From the Book and Periodical Council e-newsletter…
Posted: 23 Jun 2014 10:25 AM PDT
Dayne Ogilvie Prize Announced During World Pride in Toronto
from the Writers’ Trust of Canada
Toronto, ON – June 23, 2014 – The Writers’ Trust of Canada announced this evening that Tamai Kobayashi has won the 8th annual Dayne Ogilvie Prize for LGBT Emerging Writers. Two additional honours were given to Rae Spoon and Proma Tagore.
The $4,000 prize is given annually to an emerging gay, lesbian, bisexual, or transgender writer whose published work demonstrates great literary promise. The winner was announced at an event hosted by activist and NOW magazine editor Susan G. Cole at the NOW Lounge in Toronto.
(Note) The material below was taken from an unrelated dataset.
step's bonds was clearly changing. So the search was repeated from another seed. That gave a path whose saddles and end reach +2.67 eV, and whose reaction energy is +2.36 eV. It was less sound or not clearly better, so this record gives the first. The first's reaction energy is +2.36 eV."], "states": {"about": "All of these are r²SCAN+rVV10's, unless a key names another method. An atom's number is its place in the cell, and a bonded neighbour is any atom within about 1.3 times the sum of the covalent radii, which at a saddle can be a mere contact. Energies count from the surface before the step, with any arriving gas far away. An imaginary wavenumber is from DFT's curvature along a direction that the optimiser's model gave, so its size is roughly a lower limit. One under about 200 cm⁻¹ is only rough, as these forces ripple with the grid, and in tests such values were up to about 55% larger than our DFT code's. Stiff vibrations are the harmonic ones above 1300 cm⁻¹, of the atoms around the reacting bonds alone. A slab's gap and edges are those of the whole thin slab at its k-points, surface states and underside included, so they aren't the material's own. Those points omit Γ, so they can overstate even the slab's gap, and serve only to compare states. Where a molecule has no bound empty level, its LUMO is a state of its box. The dipole is the whole cell's, and is positive where its positive end is on top. Bader's charges are left out where their basins were doubtful, and on a slab with covalent bonds between like atoms, where their signs can mislead. Hirshfeld's are on another scale, and are usually several times smaller.", "in_order": [{"state": "the surface before the step", "is": "a minimum", "energy_eV": 0.0, "lengths_Å": {"Cl86–H83": 3.12, "Si84–Ge2": 3.78, "Si84–Cl86": 2.05, "Ge2–H83": 1.54}, "stiff_vibrations_per_cm": [2078, 2162], "bonded_neighbours_Å": {"Ge2": "H83 1.54, Si4 2.38, Si14 2.38, Ge5 2.43", "H83": "Ge2 1.54", "Si84": "Cl85 2.05, Cl86 2.05, Cl87 2.05, Ge5 2.42", "Cl86": "Si84 2.05"}, "hirshfeld_charges_e": {"Ge2": 0.04, "H83": -0.06, "Si84": 0.28, "Cl86": -0.08}, "gap_eV": {"r²SCAN+rVV10": 2.05, "HSE06-D3(BJ)": 2.49}, "band_edges_from_the_vacuum_eV": {"r²SCAN+rVV10": {"highest_filled": -5.62, "lowest_empty": -3.57}, "HSE06-D3(BJ)": {"highest_filled": -5.88, "lowest_empty": -3.4}}, "dipole_e_Å": -0.23}, {"state": "the path's start", "is": "a minimum", "energy_eV": 0.0, "lengths_Å": {"Cl86–H83": 3.1, "Si84–Ge2": 3.66, "Si84–Cl86": 2.05, "Ge2–H83": 1.54}}, {"state": "the saddle", "is": "a saddle", "energy_eV": 2.67, "lengths_Å": {"Cl86–H83": 1.34, "Si84–Ge2": 3.43, "Si84–Cl86": 3.93, "Ge2–H83": 2.22}, "angles_deg": {"Si84–Cl86–H83": 60, "Ge2–H83–Cl86": 170, "Cl86–Si84–Ge2": 57, "H83–Ge2–Si84": 72}, "imaginary_wavenumber_per_cm": 25, "stiff_vibrations_per_cm": [2097, 2141], "bonded_neighbours_Å": {"Ge2": "Si4 2.42, Si14 2.45, Ge5 2.51", "H83": "Cl86 1.34", "Si84": "Cl85 2.02, Cl87 2.02, Ge5 2.36", "Cl86": "H83 1.34"}, "hirshfeld_charges_e": {"Ge2": -0.04, "H83": 0.03, "Si84": 0.33, "Cl86": -0.17}, "gap_eV": {"r²SCAN+rVV10": 1.16, "HSE06-D3(BJ)": 1.57}, "dipole_e_Å": -0.17}, {"state": "the path's end", "is": "a minimum", "energy_eV": 2.17, "lengths_Å": {"Cl86–H83": 1.29, "Si84–Ge2": 2.4, "Si84–Cl86": 3.86, "Ge2–H83": 2.85}, "stiff_vibrations_per_cm": [2187, 2738], "bonded_neighbours_Å": {"Ge2": "Si4 2.38, Si14 2.39, Si84 2.40, Ge5 2.51", "H83": "Cl86 1.29", "Si84": "Cl85 2.04, Cl87 2.04, Ge5 2.34, Ge2 2.40", "Cl86": "H83 1.29"}, "hirshfeld_charges_e": {"Ge2": -0.04, "H83": 0.06, "Si84": 0.2, "Cl86": -0.09}, "gap_eV": {"r²SCAN+rVV10": 1.82, "HSE06-D3(BJ)": 2.23}, "dipole_e_Å": -0.32}, {"state": "the surface after the step", "is": "a minimum", "lengths_Å": {"Si84–Ge2": 2.36}, "stiff_vibrations_per_cm": [2184], "bonded_neighbours_Å": {"Ge2": "Si84 2.36, Si4 2.38, Si14 2.38, Ge5 2.50", "Si84": "Cl87 2.05, Cl85 2.05, Ge2 2.36, Ge5 2.36"}, "hirshfeld_charges_e": {"Ge2": -0.04, "Si84": 0.2}, "gap_eV": {"r²SCAN+rVV10": 1.82, "HSE06-D3(BJ)": 2.23}, "band_edges_from_the_vacuum_eV": {"r²SCAN+rVV10": {"highest_filled": -5.39, "lowest_empty": -3.57}, "HSE06-D3(BJ)": {"highest_filled": -5.63, "lowest_empty": -3.4}}, "dipole_e_Å": -0.18}, {"state": "the leaving gas", "is": "a molecule of HCl", "lengths_Å": {"Cl86–H83": 1.28}, "stiff_vibrations_per_cm": [2974], "bonded_neighbours_Å": {"H83": "Cl86 1.28", "Cl86": "H83 1.28"}, "hirshfeld_charges_e": {"H83": 0.11, "Cl86": -0.11}, "homo_lumo_gap_eV": {"r²SCAN+rVV10": 7.8, "HSE06-D3(BJ)": 8.31}}]}, "structures": {"about": "Positions in Å of the reacting groups and the atoms that hold them, with the vacuum along +z. The minima and saddles are r²SCAN+rVV10's.", "the path's start": "Ge2 3.78 1.30 14.89; Si4 1.88 2.72 14.87; Ge5 5.79 2.66 15.00; Si14 3.83 -0.03 12.93; H83 3.72 0.38 16.12; Si84 5.77 3.16 17.34; Cl85 4.10 4.09 18.05; Cl86 5.80 1.30 18.22; Cl87 7.39 4.15 18.11", "the saddle": "Ge2 3.73 1.09 15.24; Si4 1.95 2.68 14.88; Ge5 5.70 2.54 14.70; Si14 3.85 0.03 13.03; H83 4.21 0.20 17.22; Si84 5.73 3.30 16.93; Cl85 4.16 3.90 18.05; Cl86 4.62 -0.14 18.45; Cl87 7.19 2.73 18.21", "the path's end": "Ge2 3.76 1.34 14.93; Si4 1.86 2.76 14.83; Ge5 5.84 2.74 14.85; Si14 3.83 -0.08 13.00; H83 2.68 0.30 17.35; Si84 4.86 2.15 16.90; Cl85 3.78 3.44 18.06; Cl86 2.04 0.01 18.43; Cl87 5.93 0.96 18.16"}, "notes_on_the_results": {"doubts": ["At the saddle none of the step's own bonds is clearly forming or breaking: each is either well beyond a bond's length or little changed by the unstable mode, in which Cl87 moves most. So it's either a very loose saddle or that of another motion on the way, such as a group's turning. Values that rest on it are this path's, and a better path may lie lower."]}, "run_times": ["relaxations with the learned potential PET-MAD and D3(BJ) (87 atoms): 29 s on 8 vCPUs (AMD EPYC).", "search for the step's paths with the learned potential PET-MAD and D3(BJ), 2 runs (87 atoms): 1,642 to 2,526 s each on 16 vCPUs (AMD EPYC, Intel Xeon).", "single points of a molecule or a capped cluster in HSE06-D3(BJ), ωB97M-V, r²SCAN+rVV10, in a triple-zeta basis, in PySCF, 5 runs (2 to 17 atoms): 8 to 203 s each on 8 vCPUs (Intel Xeon).", "CCSD(T) of a molecule or a capped cluster in a triple-zeta basis, with MP2 in a quadruple-zeta one, in PySCF, 4 runs (15 to 17 atoms): 505 to 1,698 s each on 16 vCPUs (AMD EPYC, Intel Xeon).", "CCSD(T) of a molecule or a capped cluster in a triple-zeta basis, with MP2 in a quadruple-zeta one, in PySCF (2 atoms): 6 s on 8 vCPUs (AMD EPYC)."]}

Born in Japan, raised in Canada, Tamai Kobayashi is a writer and screenwriter. She is the author of two story collections, Exile and the Heart and Quixotic Erotic. Her vivid, electric prose has garnered considerable critical acclaim. Her first novel, Prairie Ostrich, published by Goose Lane Editions in March 2014, is the story of coming out and coming of age in a sleepy rural town. Tamai lives in Toronto.
A jury composed of author and artist Anna Camilleri, Cree poet Connie Fife, and memoirist Bill Whitehead selected Kobayashi as the winner. Their jury citation states:
Tamai Kobayashi’s writing is poetic, funny, and compassionate. With innovative and electric language, she creates thought-provoking narrative with heart, humour, and remarkable insight. In Prairie Ostrich, she has drawn a compelling young character, Egg Murakami, who guides us through the fault lines and intersections of family, loss, and otherness. This novel is for anyone who has spent time on the outside, looking in.
In recognition of their literary achievements, Rae Spoon and Proma Tagore each received an Honour of Distinction and $250 in prize money.
Transgender musician and author Rae Spoon’s first book, First Spring Grass Fire, was a finalist for a Lambda Award in the Transgender Fiction category. Earlier this year, Arsenal Pulp Press released Spoon’s Gender Failure, a poignant collection of autobiographical essays, lyrics, and images co-authored with Ivan E. Coyote. Spoon lives in Montreal.
Proma Tagore was born in Kolkata, India, and immigrated to Canada at the age of four. She lives in Victoria, Coast Salish Territories. Tagore edited the anthology In Our Own Voices: Learning and Teaching Toward Decolonisation, and is the author of The Shapes of Silence: Writing by Women of Colour and the Politics of Testimony. Her first book of poetry, language is not the only thing that breaks, is a reflection of the effects of racism and migration on the body.
“The Dayne Ogilvie Prize provides emerging writers with industry support and with encouragement from their peers at a pivotal moment,” said Mary Osborne, executive director of the Writers’ Trust. “Not only do writers receive a tremendous psychological boost, but the award establishes them in the eyes of the publishing industry as being writers to watch.”
About the Prize
Established in 2007 and funded by an endowment established by artist Robin Pacific, the Dayne Ogilvie Prize annually rewards emerging writers whose body of work demonstrates great potential. Canadian writers who identify as gay, lesbian, bisexual, or transgender, and who have published at least one book are eligible. Although the grant has no age restriction, it is intended to reward developing writers. Past winners include Michael V. Smith, Zoe Whittall, and Amber Dawn.
About Dayne Ogilvie
Dayne Ogilvie was a highly respected freelance book editor, writer, and literary manager. A passionate lover of all the arts, he was the managing editor of Xtra magazine for several years.
About the Writers’ Trust
The Writers’ Trust of Canada is a charitable organization that seeks to advance, nurture, and celebrate Canadian writers and writing through a portfolio of programs, including literary awards, financial grants, scholarships, and a writers’ retreat. Writers’ Trust programming is designed to champion excellence in Canadian writing, to improve the status of writers, and to create connections between writers and readers. Canada’s writers receive more financial support from the Writers’ Trust than from any other non-governmental organization or foundation in the country.